A Nov. 26th, 2011 editorial in the NY Times explains why the H.R.3261 also known as the Stop Online Piracy Act ("SOPA") is too broad.
SOPA would allow the U.S. attorney general to seek a court order against any so-called "rogue site" (generally any offshore web site accused of copyright infringement by any IP owner) that would result in making that site disappear from US Internet providers:
"A service provider shall take technically feasible and reasonable measures designed to prevent access by its subscribers located within the United States to the foreign infringing site (or portion thereof) that is subject to the order...Such actions shall be taken as expeditiously as possible, but in any case within five days after being served with a copy of the order, or within such time as the court may order."
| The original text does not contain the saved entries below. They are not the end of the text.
DFT results

Within DD-PBE0 on HSE06 geometries, carbon at the silicon position next to the oxygen self-interstitial in alpha-quartz silicon dioxide (charge +1, spin 1/2, about C1 symmetry, nucleus: O with 1 O at 1.33 Å and 1 Si at 1.71 Å, 1.33 Å from the atom with the most spin) is found to have an isotropic hyperfine parameter a for ¹⁷O of -33.2 MHz, a uniaxial hyperfine constant b of the oxygen-17 nucleus (A∥ = a + 2b) of -45.1 MHz, a nuclear quadrupole coupling constant of ¹⁷O of -13.4 MHz and a N↑ − N↓ in the atom's Voronoi cell of 0.223 electrons.
Si on Hf's site next to interstitial N in monoclinic HfO2 (space group P21/c) (charge 0, spin 1/2, about C1 symmetry, nucleus: O with 1 Si at 1.68 Å and 2 Hf at 2.14 to 2.20 Å, 2.68 Å from the atom with the most spin) was studied in DD-PBE0 on HSE06 geometries (remark: this charge is never the stable one), where its isotropic hyperfine parameter a for ¹⁷O equals -4.21 MHz, its uniaxial hyperfine constant b of the oxygen-17 nucleus (A∥ = a + 2b) equals -2.37 MHz, its nuclear quadrupole coupling constant of ¹⁷O equals -3.71 MHz and its N↑ − N↓ in the atom's Voronoi cell equals 0.013 electrons.
Cr on Al's site in α-Al2O3 (space group R-3c) (charge 0, spin 3/2, about C3 symmetry, nucleus: O with 3 Al at 1.85 to 1.99 Å and 1 Cr at 1.99 Å, 1.99 Å from the atom with the most spin, mean of 3 alike) was studied in PBEsol on HSE06 geometries, where its isotropic hyperfine parameter a for ¹⁷O equals 1.09 MHz, its uniaxial hyperfine constant b of the oxygen-17 nucleus (A∥ = a + 2b) equals 1.24 MHz, its nuclear quadrupole coupling constant of ¹⁷O equals 2.34 MHz and its N↑ − N↓ in the atom's Voronoi cell equals 0.021 electrons.
Within hybrid DFT (HSE06), aluminum at the hafnium position next to an oxygen monovacancy in ordered Hf₀.₅Zr₀.₅O₂ (space group Pc, monoclinic) (polar orthorhombic phase, Hf and Zr in alternate (001) planes, charge +2, spin 1/2, on the O site with 2 Hf and 2 Zr at a mean 2.19 Å, about C1 symmetry, nucleus: O with 1 Al at 1.96 Å, 1 Hf at 2.05 Å and 1 Zr at 2.19 Å, 2.39 Å from the atom with the most spin) is found to have an isotropic hyperfine parameter a for ¹⁷O of -36.8 MHz, a uniaxial hyperfine constant b of the oxygen-17 nucleus (A∥ = a + 2b) of -29.1 MHz, a nuclear quadrupole coupling constant of ¹⁷O of -2.01 MHz, an asymmetry parameter of the electric-field-gradient (EFG) tensor of 0.50, a N↑ − N↓ in the atom's Voronoi cell of 0.173 electrons and a s-orbital spin population in the atom's PAW sphere of 0.006 electrons.
The oxygen self-interstitial in beta-gallia (space group C2/m, monoclinic) (charge +1, spin 1/2, about C1 symmetry, nucleus: O with 3 Ga at 1.84 to 1.94 Å, 2.54 Å from the atom with the most spin) was studied in r2SCAN on HSE06 geometries (remark: in a test radical the isotropic part was over 25% off the all-electron value), where its isotropic hyperfine parameter a for ¹⁷O equals -12.0 MHz and its uniaxial hyperfine constant b of the oxygen-17 nucleus (A∥ = a + 2b) equals -7.80 MHz.
Within DD-PBE0 on HSE06 geometries, chromium at the zinc position in ZnO (zinc(II) oxide) (charge +2, spin 1, about C3v symmetry, nucleus: O with 1 Cr at 1.78 Å and 3 Zn at 2.11 to 2.13 Å, 1.78 Å from the atom with the most spin, mean of 3 alike) is found to have an isotropic hyperfine parameter a for ¹⁷O of 1.05 MHz, a uniaxial hyperfine constant b of the oxygen-17 nucleus (A∥ = a + 2b) of 4.30 MHz, a nuclear quadrupole coupling constant of ¹⁷O of -2.25 MHz and a N↑ − N↓ in the atom's Voronoi cell of 0.019 electrons.
Nitrogen at the oxygen position next to an oxygen monovacancy in rutile germanium oxide (space group P4₂/mnm, tetragonal) (charge +2, spin 1/2, about C2v symmetry, nucleus: O with 3 Ge at 1.88 to 1.90 Å, 3.21 Å from the atom with the most spin, mean of 2 alike) was studied in DD-PBE0 on HSE06 geometries, where its isotropic hyperfine parameter a for ¹⁷O equals 0.54 MHz, its uniaxial hyperfine constant b of the oxygen-17 nucleus (A∥ = a + 2b) equals -0.61 MHz, its nuclear quadrupole coupling constant of ¹⁷O equals 7.94 MHz and its N↑ − N↓ in the atom's Voronoi cell equals 0.002 electrons.
The oxygen self-interstitial in hexagonal lanthanum(III) oxide (charge +1, spin 1/2, about Ci symmetry, nucleus: O with 4 La at 2.38 to 2.41 Å and 1 O at 2.60 Å, 2.6 Å from the atom with the most spin, mean of 2 alike) was studied in DD-PBE0 on HSE06 geometries (remark: this charge is never the stable one), where its isotropic hyperfine parameter a for ¹⁷O equals -4.39 MHz, its uniaxial hyperfine constant b of the oxygen-17 nucleus (A∥ = a + 2b) equals -5.73 MHz, its nuclear quadrupole coupling constant of ¹⁷O equals -0.41 MHz and its N↑ − N↓ in the atom's Voronoi cell equals 0.032 electrons.
A vacancy of Hf in HfSiO4 (space group I41/amd) (charge -3, spin 1/2, about Cs symmetry, nucleus: O with 1 Si at 1.69 Å and 1 Hf at 2.35 Å, with the most spin) was studied in r2SCAN on HSE06 geometries (remark: this charge is never the stable one; in a test radical the isotropic part was over 25% off the all-electron value), where its isotropic hyperfine parameter a for ¹⁷O equals -84.2 MHz and its uniaxial hyperfine constant b of the oxygen-17 nucleus (A∥ = a + 2b) equals -117 MHz.
Titanium at the zirconium position in baddeleyite (zirconium oxide) (charge +2, spin 1, about C1 symmetry, nucleus: O with 1 Ti at 2.17 Å, 2 Zr at 2.19 to 2.20 Å and 3 O at 2.38 to 2.48 Å, 2.47 Å from the atom with the most spin) was studied in DD-PBE0 on HSE06 geometries (remark: a lower, rearranged state exists), where its isotropic hyperfine parameter a for ¹⁷O equals -22.5 MHz, its uniaxial hyperfine constant b of the oxygen-17 nucleus (A∥ = a + 2b) equals -54.8 MHz, its nuclear quadrupole coupling constant of ¹⁷O equals -12.2 MHz and its N↑ − N↓ in the atom's Voronoi cell equals 0.726 electrons.
Boron at the silicon position next to a hydrogen interstitial defect in Si₂N₂O (disilicon dinitride oxide) (space group Cmc2₁, orthorhombic) (charge +1, spin 1/2, about C1 symmetry, nucleus: O with 2 Si at 1.61 to 1.64 Å, 2.77 Å from the atom with the most spin) was studied in r2SCAN on HSE06 geometries (remark: in a test radical the isotropic part was over 25% off the all-electron value), where its isotropic hyperfine parameter a for ¹⁷O equals -3.77 MHz and its uniaxial hyperfine constant b of the oxygen-17 nucleus (A∥ = a + 2b) equals -4.78 MHz.
Within DD-PBE0 on HSE06 geometries, magnesium at the titanium position in anatase titania (space group I4₁/amd, tetragonal) (charge -1, spin 1/2, about C2v symmetry, nucleus: O with 3 Ti at 1.93 to 1.99 Å, 2.71 Å from the atom with the most spin, mean of 4 alike) (remark: this charge is never the stable one) is found to have an isotropic hyperfine parameter a for ¹⁷O of -8.62 MHz, a uniaxial hyperfine constant b of the oxygen-17 nucleus (A∥ = a + 2b) of -7.35 MHz, a nuclear quadrupole coupling constant of ¹⁷O of -1.13 MHz and a N↑ − N↓ in the atom's Voronoi cell of 0.042 electrons.
Nitrogen at the oxygen position next to an oxygen monovacancy in rutile stannic oxide (charge +2, spin 1/2, about C2v symmetry, nucleus: O with 3 Sn at 2.04 to 2.11 Å, 2.85 Å from the atom with the most spin, mean of 4 alike) was studied in DD-PBE0 on HSE06 geometries, where its isotropic hyperfine parameter a for ¹⁷O equals -1.57 MHz, its uniaxial hyperfine constant b of the oxygen-17 nucleus (A∥ = a + 2b) equals -3.38 MHz, its nuclear quadrupole coupling constant of ¹⁷O equals 6.52 MHz and its N↑ − N↓ in the atom's Voronoi cell equals 0.015 electrons.
Phosphorus at the oxygen position in MgO (magnesia) (charge +1, spin 1, about D3d symmetry, nucleus: O with 6 Mg at 2.09 to 2.12 Å, 3.04 Å from the atom with the most spin, mean of 6 alike) was studied in PBEsol on HSE06 geometries, where its isotropic hyperfine parameter a for ¹⁷O equals -1.02 MHz, its uniaxial hyperfine constant b of the oxygen-17 nucleus (A∥ = a + 2b) equals -1.83 MHz, its nuclear quadrupole coupling constant of ¹⁷O equals -0.71 MHz and its N↑ − N↓ in the atom's Voronoi cell equals 0.020 electrons.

In other words, SOPA provides for an Internet death penalty.
And many sites (the next YouTube or Wikipedia?) would be up for execution.
Supporting the bill is a powerful group of lobbyists, representing large owners of intellectual property, including the Motion Picture Association of America ("MPAA").
Opposing the Internet-killing SOPA is a growing and ideologically diverse list of elected officials and several web-innovation giants, including Yahoo, Google, Facebook and the Consumer Electronics Association. The opponents to SOPA say the law would give the government too much power to shut down Web sites accused of pirating or counterfeiting content.
As they did in 1982 - when they went to Congress to ban the VCR - the MPAA is overplaying the threat from a new technology and advocating for a draconian and un-American solution.
Even arch-conservative Rep. Darrell Issa, (R- Calif.) found reason to chastise the supporters of the SOPA bill (like the MPAA that tried to sidestep the First Amendment issues of banning a website based on a single complaint) after a Nov. 16th, 2011 Congressional hearing: "[T]hey can’t just use Google as a piñata and bash on it here.”